=== STUDY TEXT ===
Can Britain remain an EU Member State?

But it is hard to see what alternatives David Cameron had. The pass was originally sold by Gordon Brown, who in return for allowing his Labour party crony, Cathy Ashton, to be given the largely symbolic post of EU Foreign Policy Representative, let the somewhat unsympathetic French politician, Michel Barnier, become the crucial EU Commissioner in charge of regulating financial services. Since then it has been one provocation after another. The three most serious are: the proposal being pushed by the ECB to move the trading in euro based derivatives which have typically been traded in London until now to the Eurozone; the proposal to ban the short selling of government debt; and the proposal for a financial transactions tax which would have been disproportionately paid by the City of London.

 

With the EU not only ceasing to try to protect the City of London, which for all its failings remains one of the UK’s vital national interests, but actually trying deliberately to undermine it, it was never going to be easy for the UK to have a comfortable relationship with the other EU Member States.

 

I suspect that David Cameron will pause for reflection (and to catch up on his sleep). But the rest of us will have to think about whether General De Gaulle was right after all that the cultural differences in thinking between the UK and the Continent are so vast that it is difficult for the UK to be an EU Member. The troubles of the Eurozone are blamed in much of Continental Europe on the financial markets and so the City of London is seen as the enemy. Obviously most British analysts see it differently – the attempt to force a single currency on a zone that is not suited for it was bound to create difficulties which have now presented themselves in a lack of competitiveness, property booms and busts, the disappearance of growth and the emergence of unrepayable deficits.

=== WORK ORDER ===
According to the text on Britain's EU membership, which post was Cathy Ashton given?

=== DATASET CONTENT ===
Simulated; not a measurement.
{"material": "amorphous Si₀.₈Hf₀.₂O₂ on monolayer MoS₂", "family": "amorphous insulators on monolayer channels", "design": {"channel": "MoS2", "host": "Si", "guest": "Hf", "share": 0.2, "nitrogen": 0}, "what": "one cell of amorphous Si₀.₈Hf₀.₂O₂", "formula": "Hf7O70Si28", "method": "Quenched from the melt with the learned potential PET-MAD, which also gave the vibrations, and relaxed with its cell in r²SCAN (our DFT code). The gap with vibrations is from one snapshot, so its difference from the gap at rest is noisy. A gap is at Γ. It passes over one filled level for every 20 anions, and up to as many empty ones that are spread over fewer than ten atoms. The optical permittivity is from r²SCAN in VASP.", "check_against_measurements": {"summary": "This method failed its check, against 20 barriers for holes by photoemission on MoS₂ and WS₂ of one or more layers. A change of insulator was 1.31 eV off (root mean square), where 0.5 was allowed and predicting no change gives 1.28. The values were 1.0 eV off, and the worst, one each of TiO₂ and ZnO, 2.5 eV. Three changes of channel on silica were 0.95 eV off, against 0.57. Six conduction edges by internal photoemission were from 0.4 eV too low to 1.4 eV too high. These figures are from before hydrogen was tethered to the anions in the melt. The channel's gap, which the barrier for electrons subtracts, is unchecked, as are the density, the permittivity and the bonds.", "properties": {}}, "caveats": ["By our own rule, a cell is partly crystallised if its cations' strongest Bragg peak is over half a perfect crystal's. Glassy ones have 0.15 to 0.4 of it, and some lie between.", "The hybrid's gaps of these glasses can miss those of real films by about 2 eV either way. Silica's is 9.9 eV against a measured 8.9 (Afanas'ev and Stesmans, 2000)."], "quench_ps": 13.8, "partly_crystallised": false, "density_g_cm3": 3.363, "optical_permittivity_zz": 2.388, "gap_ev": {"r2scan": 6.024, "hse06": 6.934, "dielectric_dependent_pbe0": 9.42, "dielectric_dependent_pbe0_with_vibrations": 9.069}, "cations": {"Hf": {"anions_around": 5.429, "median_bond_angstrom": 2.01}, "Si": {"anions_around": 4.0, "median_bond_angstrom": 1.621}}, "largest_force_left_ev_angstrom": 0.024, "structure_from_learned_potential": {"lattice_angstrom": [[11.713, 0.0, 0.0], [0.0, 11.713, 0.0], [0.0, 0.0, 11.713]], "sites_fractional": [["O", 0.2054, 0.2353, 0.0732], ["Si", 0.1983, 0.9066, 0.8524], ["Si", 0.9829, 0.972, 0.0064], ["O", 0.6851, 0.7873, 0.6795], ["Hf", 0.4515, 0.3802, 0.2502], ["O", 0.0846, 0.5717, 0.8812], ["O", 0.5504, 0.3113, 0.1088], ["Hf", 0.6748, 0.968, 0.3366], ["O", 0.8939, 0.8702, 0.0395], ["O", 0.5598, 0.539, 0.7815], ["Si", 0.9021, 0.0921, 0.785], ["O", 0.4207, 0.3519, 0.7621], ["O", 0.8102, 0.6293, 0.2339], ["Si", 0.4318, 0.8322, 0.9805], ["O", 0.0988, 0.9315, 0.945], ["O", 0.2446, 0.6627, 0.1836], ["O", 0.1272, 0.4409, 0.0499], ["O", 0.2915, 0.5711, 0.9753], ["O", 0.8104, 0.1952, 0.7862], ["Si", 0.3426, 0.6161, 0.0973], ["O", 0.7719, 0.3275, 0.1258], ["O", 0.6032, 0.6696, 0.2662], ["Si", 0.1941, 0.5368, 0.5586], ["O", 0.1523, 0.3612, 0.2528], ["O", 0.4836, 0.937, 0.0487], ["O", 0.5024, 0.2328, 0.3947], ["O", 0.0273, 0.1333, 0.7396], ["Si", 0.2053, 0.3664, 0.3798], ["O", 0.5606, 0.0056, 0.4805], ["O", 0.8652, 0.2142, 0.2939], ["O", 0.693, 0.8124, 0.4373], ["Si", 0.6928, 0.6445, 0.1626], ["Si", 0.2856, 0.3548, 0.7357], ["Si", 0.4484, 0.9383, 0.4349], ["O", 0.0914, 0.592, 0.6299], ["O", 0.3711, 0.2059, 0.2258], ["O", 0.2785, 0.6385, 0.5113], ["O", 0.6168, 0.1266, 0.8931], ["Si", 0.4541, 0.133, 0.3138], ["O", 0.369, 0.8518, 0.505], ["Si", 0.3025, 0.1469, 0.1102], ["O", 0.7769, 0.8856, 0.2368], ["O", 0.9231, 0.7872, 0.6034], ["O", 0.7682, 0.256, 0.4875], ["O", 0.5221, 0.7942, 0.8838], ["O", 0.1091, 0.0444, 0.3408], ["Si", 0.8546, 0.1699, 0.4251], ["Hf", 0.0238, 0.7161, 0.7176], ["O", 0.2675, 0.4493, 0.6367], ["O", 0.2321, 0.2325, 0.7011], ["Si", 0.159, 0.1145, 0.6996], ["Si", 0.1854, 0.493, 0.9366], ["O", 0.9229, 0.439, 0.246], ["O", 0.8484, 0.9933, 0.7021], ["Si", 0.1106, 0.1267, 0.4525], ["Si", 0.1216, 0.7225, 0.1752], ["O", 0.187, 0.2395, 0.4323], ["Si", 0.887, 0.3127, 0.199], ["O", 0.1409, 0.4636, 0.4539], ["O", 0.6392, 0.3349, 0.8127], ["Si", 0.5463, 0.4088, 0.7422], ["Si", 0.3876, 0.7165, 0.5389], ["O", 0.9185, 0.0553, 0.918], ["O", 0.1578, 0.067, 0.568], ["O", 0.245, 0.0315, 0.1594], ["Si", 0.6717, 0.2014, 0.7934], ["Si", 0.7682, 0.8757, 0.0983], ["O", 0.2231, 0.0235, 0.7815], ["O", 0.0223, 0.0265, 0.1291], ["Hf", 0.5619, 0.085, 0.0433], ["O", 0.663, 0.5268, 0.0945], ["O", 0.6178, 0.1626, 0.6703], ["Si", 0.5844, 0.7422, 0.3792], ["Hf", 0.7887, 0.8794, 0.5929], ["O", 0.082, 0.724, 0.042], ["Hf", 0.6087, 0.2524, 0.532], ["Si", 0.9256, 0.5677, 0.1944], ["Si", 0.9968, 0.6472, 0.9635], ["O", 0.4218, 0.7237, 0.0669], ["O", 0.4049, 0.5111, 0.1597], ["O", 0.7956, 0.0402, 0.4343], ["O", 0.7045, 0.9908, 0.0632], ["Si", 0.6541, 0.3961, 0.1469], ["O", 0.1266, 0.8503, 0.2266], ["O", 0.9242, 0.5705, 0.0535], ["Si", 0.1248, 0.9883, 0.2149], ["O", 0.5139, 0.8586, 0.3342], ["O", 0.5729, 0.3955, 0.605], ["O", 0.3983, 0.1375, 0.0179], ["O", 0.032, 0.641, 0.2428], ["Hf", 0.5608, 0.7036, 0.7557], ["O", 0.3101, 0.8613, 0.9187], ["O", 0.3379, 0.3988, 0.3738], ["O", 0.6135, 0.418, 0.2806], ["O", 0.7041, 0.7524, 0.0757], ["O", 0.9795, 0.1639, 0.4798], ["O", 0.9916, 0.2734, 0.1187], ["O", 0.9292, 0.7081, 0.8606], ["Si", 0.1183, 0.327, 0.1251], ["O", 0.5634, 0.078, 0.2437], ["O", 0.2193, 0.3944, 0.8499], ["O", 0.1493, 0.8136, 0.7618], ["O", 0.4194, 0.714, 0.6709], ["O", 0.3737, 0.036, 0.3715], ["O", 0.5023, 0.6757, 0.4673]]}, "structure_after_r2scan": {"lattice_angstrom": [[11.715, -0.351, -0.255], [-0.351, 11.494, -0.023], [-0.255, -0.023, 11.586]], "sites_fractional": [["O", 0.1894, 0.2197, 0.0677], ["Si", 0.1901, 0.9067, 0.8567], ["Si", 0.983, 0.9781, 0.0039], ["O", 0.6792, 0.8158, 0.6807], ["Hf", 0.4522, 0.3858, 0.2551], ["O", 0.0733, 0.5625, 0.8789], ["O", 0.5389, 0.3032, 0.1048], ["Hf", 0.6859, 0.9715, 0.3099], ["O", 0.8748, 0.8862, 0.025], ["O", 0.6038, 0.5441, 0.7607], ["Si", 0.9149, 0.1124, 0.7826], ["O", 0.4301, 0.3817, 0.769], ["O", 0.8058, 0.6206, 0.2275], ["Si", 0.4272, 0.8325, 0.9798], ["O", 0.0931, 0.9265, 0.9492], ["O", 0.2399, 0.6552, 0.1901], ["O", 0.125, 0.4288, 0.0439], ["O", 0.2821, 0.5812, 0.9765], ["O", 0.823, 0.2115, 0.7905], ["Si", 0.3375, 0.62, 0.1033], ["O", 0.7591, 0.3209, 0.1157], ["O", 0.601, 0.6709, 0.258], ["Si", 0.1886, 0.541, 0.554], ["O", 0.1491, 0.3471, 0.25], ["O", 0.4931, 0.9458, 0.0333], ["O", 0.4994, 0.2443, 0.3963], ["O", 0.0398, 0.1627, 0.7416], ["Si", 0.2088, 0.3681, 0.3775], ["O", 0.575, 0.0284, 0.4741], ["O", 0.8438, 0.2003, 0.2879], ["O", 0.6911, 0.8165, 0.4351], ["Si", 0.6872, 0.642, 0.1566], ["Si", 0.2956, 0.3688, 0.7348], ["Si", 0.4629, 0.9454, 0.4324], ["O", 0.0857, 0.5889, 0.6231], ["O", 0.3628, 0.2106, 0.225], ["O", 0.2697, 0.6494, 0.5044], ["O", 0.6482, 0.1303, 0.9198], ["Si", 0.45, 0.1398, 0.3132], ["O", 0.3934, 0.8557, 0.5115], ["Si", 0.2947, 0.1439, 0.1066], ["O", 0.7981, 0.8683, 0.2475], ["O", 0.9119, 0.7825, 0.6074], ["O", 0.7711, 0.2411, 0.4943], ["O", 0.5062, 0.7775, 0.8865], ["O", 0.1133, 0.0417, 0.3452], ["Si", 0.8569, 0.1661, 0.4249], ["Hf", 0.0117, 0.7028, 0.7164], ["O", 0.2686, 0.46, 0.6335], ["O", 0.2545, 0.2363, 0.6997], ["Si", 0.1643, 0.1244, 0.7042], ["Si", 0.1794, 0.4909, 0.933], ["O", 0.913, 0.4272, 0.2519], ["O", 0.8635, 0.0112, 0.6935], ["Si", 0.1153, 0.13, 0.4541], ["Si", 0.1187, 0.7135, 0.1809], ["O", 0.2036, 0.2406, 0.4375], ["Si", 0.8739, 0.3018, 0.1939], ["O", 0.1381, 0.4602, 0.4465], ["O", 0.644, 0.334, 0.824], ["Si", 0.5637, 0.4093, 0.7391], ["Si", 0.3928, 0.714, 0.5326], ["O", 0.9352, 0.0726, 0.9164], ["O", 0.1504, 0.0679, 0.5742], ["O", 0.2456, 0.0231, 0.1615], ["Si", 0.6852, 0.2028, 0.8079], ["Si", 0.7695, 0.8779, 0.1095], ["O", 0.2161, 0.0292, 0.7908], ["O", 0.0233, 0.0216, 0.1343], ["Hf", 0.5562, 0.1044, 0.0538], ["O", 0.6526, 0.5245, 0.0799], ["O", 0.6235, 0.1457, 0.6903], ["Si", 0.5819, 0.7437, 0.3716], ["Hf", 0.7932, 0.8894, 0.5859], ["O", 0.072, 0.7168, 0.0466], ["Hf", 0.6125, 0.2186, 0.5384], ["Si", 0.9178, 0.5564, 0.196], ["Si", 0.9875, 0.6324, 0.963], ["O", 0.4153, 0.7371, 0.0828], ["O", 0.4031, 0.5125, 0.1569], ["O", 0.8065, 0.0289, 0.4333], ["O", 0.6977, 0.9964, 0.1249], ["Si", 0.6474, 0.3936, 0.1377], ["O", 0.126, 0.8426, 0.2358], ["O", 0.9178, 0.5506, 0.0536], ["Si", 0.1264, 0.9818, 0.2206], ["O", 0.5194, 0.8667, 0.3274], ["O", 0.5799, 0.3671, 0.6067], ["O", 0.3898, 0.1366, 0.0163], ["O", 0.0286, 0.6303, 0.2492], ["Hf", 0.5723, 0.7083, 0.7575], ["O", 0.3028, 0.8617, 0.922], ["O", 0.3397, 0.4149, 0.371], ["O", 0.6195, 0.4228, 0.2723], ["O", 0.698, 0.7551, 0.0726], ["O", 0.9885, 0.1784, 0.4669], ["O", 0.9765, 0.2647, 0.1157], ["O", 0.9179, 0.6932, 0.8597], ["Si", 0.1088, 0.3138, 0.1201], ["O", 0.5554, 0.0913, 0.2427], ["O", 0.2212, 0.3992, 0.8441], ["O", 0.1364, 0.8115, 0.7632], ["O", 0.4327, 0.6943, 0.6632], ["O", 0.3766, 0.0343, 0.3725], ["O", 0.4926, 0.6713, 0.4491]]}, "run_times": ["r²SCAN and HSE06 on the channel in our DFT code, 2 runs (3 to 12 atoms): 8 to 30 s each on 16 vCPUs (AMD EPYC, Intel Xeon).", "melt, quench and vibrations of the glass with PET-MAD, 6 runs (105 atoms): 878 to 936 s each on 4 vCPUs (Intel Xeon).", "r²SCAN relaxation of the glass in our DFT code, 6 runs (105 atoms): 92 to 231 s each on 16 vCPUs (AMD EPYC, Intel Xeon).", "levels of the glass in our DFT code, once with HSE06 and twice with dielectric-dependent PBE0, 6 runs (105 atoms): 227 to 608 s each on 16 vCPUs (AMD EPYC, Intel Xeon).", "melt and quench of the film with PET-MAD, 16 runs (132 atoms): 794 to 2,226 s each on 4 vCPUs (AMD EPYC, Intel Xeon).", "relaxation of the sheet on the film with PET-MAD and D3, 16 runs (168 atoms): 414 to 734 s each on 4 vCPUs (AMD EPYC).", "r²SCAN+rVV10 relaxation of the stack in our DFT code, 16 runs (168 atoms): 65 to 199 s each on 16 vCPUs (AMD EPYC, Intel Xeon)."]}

=== RESPONSE ===
The largely symbolic post of EU Foreign Policy Representative.